WHAT TO DO:
Answer these questions using the AUD/USD weekly analysis below:
1. On which days last week did AUD/USD print strong bullish candles?
2. Why was the planned entry not triggered last week?
3. On the H4 timeframe, near what level may a Buy opportunity appear?
+++ TEXT UNDER STUDY
AUD/USD Weekly Analysis
AUD/USD Last Week Review
Catch up on last week’s AUD/USD forecast here.

During last week’s trading sessions, AUD/USD printed strong bullish candles on Monday and Tuesday, breaking above the previous swing high and confirming continued upside momentum. The breakout reinforced the prevailing bullish trend across the pair. However, despite the clear strength, the previously planned entry was not triggered, as price advanced aggressively without offering a proper pullback into the optimal Buy zone. This reflects strong trend conditions where momentum limits retracement opportunities for structured entries.
AUD/USD Week Ahead Forecast
D1 – Strong Bullish Trend

On the D1 timeframe, AUD/USD remains in a strong bullish trend, with price trading significantly above the EMA89 dynamic support. The wide distance between price and EMA89 highlights sustained upward momentum and confirms that the broader uptrend is still intact. As long as the pair holds above this key moving average, the bullish structure remains valid.
H4 – Pullback Buy Opportunity

On the H4 timeframe, AUD/USD may present a potential Buy opportunity near the EMA89 dynamic support, aligning with the strong bullish structure observed on the higher timeframe. A controlled pullback toward this level could offer a favorable entry for trend continuation.
++++++
+++ SOURCE DATA
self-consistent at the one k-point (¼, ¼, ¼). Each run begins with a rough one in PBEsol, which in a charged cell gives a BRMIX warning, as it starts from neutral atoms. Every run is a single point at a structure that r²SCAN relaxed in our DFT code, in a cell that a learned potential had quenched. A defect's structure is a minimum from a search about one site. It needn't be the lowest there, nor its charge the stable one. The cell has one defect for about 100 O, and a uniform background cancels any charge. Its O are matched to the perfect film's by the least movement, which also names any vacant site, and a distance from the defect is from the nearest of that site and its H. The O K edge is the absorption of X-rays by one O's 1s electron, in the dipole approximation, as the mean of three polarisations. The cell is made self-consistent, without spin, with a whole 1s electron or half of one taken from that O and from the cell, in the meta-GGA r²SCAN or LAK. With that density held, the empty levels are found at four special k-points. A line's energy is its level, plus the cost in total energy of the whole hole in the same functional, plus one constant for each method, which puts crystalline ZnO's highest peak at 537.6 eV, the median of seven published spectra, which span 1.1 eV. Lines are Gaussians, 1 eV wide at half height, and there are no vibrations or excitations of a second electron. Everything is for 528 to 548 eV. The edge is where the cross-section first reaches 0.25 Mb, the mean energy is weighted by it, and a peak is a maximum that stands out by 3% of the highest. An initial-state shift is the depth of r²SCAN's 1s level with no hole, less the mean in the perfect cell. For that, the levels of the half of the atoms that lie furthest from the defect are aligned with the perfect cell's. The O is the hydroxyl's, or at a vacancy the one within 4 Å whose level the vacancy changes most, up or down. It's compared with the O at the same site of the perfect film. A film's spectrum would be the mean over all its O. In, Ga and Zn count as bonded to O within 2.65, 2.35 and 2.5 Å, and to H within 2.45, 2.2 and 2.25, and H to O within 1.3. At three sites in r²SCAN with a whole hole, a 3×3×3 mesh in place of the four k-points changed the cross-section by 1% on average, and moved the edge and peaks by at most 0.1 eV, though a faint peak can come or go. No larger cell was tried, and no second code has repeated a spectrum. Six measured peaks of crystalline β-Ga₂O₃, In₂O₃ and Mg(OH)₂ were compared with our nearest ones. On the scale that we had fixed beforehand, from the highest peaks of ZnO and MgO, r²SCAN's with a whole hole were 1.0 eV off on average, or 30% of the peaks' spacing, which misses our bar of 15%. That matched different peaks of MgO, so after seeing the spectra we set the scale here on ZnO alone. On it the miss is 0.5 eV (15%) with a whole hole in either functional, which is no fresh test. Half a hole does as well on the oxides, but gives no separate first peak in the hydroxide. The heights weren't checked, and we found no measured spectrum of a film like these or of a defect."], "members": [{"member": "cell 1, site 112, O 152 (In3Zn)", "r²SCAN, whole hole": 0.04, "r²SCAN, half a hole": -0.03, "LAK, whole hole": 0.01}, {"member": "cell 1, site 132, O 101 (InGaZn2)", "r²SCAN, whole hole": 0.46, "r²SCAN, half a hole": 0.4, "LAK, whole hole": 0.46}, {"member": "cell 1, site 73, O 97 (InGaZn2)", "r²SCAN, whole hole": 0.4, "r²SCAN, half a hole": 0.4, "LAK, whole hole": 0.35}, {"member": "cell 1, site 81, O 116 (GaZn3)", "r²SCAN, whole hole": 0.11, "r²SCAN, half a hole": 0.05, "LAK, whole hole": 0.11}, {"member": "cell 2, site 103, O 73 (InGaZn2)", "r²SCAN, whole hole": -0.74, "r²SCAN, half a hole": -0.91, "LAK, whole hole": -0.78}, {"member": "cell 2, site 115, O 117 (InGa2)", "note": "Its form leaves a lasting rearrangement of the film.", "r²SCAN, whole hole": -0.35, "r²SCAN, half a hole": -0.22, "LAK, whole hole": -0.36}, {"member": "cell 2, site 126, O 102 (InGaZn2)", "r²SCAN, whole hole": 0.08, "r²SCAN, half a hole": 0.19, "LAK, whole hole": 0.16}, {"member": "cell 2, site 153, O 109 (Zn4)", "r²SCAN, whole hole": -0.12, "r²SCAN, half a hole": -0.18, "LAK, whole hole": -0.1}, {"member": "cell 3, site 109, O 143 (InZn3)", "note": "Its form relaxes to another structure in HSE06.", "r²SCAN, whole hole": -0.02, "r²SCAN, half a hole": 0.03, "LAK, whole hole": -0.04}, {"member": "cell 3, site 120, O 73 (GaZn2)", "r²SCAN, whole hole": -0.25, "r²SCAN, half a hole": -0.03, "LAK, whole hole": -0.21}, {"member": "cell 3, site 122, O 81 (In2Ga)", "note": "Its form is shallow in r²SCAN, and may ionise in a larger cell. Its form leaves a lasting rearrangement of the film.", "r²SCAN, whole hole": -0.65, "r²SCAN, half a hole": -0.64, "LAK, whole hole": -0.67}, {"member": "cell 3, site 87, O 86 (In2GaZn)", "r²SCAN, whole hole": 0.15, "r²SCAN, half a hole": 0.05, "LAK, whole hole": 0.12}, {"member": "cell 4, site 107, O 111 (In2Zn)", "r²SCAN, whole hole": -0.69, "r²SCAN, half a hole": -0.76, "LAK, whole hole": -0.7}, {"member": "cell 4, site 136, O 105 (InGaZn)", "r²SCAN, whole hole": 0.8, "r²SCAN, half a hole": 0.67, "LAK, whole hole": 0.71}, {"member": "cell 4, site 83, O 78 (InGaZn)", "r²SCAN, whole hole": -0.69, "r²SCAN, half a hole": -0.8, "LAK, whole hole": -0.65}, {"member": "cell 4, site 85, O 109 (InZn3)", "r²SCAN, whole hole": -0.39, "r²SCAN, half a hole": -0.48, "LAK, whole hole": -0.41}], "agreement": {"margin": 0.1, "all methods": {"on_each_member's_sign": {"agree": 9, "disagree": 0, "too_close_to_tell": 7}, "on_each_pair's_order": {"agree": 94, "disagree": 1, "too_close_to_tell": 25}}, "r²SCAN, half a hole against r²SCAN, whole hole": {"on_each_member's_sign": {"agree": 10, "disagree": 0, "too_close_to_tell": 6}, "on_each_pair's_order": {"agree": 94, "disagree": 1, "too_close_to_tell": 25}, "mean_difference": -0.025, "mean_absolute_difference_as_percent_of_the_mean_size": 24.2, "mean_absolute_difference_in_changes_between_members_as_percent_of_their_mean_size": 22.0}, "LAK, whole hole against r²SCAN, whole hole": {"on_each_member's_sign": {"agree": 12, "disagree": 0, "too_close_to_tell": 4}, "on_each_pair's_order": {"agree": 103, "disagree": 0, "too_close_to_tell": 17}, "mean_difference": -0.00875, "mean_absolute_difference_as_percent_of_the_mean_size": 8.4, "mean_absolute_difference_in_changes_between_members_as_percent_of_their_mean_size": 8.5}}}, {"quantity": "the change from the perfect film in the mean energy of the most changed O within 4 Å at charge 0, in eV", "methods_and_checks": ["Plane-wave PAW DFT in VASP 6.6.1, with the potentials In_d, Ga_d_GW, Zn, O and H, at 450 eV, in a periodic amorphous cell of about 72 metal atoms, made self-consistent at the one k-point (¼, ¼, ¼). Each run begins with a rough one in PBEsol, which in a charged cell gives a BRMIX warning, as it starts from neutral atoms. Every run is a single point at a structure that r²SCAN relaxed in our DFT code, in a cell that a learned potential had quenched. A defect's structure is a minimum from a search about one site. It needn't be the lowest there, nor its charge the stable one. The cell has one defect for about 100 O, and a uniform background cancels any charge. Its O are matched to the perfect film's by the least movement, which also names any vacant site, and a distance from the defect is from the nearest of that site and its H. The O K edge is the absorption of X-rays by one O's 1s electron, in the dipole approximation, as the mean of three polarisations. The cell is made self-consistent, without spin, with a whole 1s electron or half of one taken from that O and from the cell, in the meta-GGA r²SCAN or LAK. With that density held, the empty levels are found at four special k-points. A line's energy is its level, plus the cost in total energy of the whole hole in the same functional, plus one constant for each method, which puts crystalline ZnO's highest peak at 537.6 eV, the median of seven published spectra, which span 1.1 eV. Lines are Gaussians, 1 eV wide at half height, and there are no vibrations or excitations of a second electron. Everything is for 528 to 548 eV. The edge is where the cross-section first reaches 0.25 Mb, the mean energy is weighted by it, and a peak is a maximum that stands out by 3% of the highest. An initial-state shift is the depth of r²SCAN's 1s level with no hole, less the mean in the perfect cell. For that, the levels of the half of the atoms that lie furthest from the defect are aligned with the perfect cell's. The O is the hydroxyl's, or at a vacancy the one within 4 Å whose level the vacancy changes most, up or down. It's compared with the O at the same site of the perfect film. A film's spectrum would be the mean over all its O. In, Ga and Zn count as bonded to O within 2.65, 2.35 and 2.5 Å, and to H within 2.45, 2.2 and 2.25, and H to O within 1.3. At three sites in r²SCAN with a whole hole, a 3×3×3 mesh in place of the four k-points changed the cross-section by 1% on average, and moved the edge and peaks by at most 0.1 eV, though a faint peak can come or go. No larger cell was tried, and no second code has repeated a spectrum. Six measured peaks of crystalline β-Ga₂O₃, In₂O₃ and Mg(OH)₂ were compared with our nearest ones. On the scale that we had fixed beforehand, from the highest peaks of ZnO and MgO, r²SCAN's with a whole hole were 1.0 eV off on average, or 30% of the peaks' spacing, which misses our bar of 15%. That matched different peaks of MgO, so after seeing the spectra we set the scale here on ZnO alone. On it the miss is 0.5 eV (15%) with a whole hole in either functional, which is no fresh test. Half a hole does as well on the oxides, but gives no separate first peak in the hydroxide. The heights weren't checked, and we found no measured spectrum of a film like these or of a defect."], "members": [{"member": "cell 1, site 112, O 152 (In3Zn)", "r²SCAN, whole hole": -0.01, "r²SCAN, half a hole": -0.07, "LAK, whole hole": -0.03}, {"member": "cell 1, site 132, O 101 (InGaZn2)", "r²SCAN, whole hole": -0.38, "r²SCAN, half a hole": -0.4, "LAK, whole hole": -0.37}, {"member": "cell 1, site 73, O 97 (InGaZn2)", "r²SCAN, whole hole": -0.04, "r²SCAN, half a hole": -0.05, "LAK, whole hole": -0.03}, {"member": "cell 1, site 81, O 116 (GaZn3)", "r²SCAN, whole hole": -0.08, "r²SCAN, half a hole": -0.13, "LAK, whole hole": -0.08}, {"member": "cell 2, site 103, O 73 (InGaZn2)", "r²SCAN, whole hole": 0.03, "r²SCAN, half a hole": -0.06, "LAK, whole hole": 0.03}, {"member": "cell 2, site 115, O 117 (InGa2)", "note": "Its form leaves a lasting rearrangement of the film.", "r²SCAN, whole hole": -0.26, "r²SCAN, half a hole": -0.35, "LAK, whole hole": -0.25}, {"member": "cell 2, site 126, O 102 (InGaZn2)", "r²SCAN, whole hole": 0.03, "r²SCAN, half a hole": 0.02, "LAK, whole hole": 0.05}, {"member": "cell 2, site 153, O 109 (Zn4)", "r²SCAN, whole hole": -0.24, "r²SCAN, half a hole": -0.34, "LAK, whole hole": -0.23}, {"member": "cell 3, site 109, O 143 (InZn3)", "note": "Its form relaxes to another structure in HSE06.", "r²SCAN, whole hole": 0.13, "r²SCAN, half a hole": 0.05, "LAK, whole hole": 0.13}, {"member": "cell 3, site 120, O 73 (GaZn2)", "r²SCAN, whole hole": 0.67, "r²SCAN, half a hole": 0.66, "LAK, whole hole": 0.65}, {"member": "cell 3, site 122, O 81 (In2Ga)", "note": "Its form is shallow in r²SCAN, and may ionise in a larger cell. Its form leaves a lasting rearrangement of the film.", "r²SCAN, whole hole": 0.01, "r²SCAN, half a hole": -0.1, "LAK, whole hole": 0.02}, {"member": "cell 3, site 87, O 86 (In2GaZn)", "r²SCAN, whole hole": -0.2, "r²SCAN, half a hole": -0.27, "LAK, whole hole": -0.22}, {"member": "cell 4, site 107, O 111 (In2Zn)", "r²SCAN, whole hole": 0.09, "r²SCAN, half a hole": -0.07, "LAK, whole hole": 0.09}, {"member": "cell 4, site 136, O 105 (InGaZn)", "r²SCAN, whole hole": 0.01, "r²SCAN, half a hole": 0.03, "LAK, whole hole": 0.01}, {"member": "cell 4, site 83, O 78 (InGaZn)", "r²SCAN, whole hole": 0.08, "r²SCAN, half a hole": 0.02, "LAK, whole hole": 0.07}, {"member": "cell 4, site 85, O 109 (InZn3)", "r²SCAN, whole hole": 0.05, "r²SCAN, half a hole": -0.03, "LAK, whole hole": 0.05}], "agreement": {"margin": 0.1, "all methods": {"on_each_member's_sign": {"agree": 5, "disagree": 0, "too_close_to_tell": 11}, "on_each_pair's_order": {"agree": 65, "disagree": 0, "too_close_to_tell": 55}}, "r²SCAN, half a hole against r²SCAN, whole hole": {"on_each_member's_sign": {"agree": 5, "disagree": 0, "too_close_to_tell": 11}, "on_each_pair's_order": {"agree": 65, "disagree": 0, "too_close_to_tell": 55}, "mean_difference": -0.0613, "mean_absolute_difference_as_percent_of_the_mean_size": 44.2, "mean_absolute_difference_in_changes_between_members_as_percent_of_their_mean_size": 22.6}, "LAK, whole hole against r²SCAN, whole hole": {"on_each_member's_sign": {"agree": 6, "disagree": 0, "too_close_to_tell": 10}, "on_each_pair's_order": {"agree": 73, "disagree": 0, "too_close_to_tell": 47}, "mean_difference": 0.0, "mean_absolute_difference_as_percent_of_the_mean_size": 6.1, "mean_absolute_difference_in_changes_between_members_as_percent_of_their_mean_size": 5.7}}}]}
++++++
TASK ANSWER:
1. Monday and Tuesday.
2. Price moved up aggressively without offering a proper pullback into the optimal Buy zone.
3. Near the EMA89 dynamic support.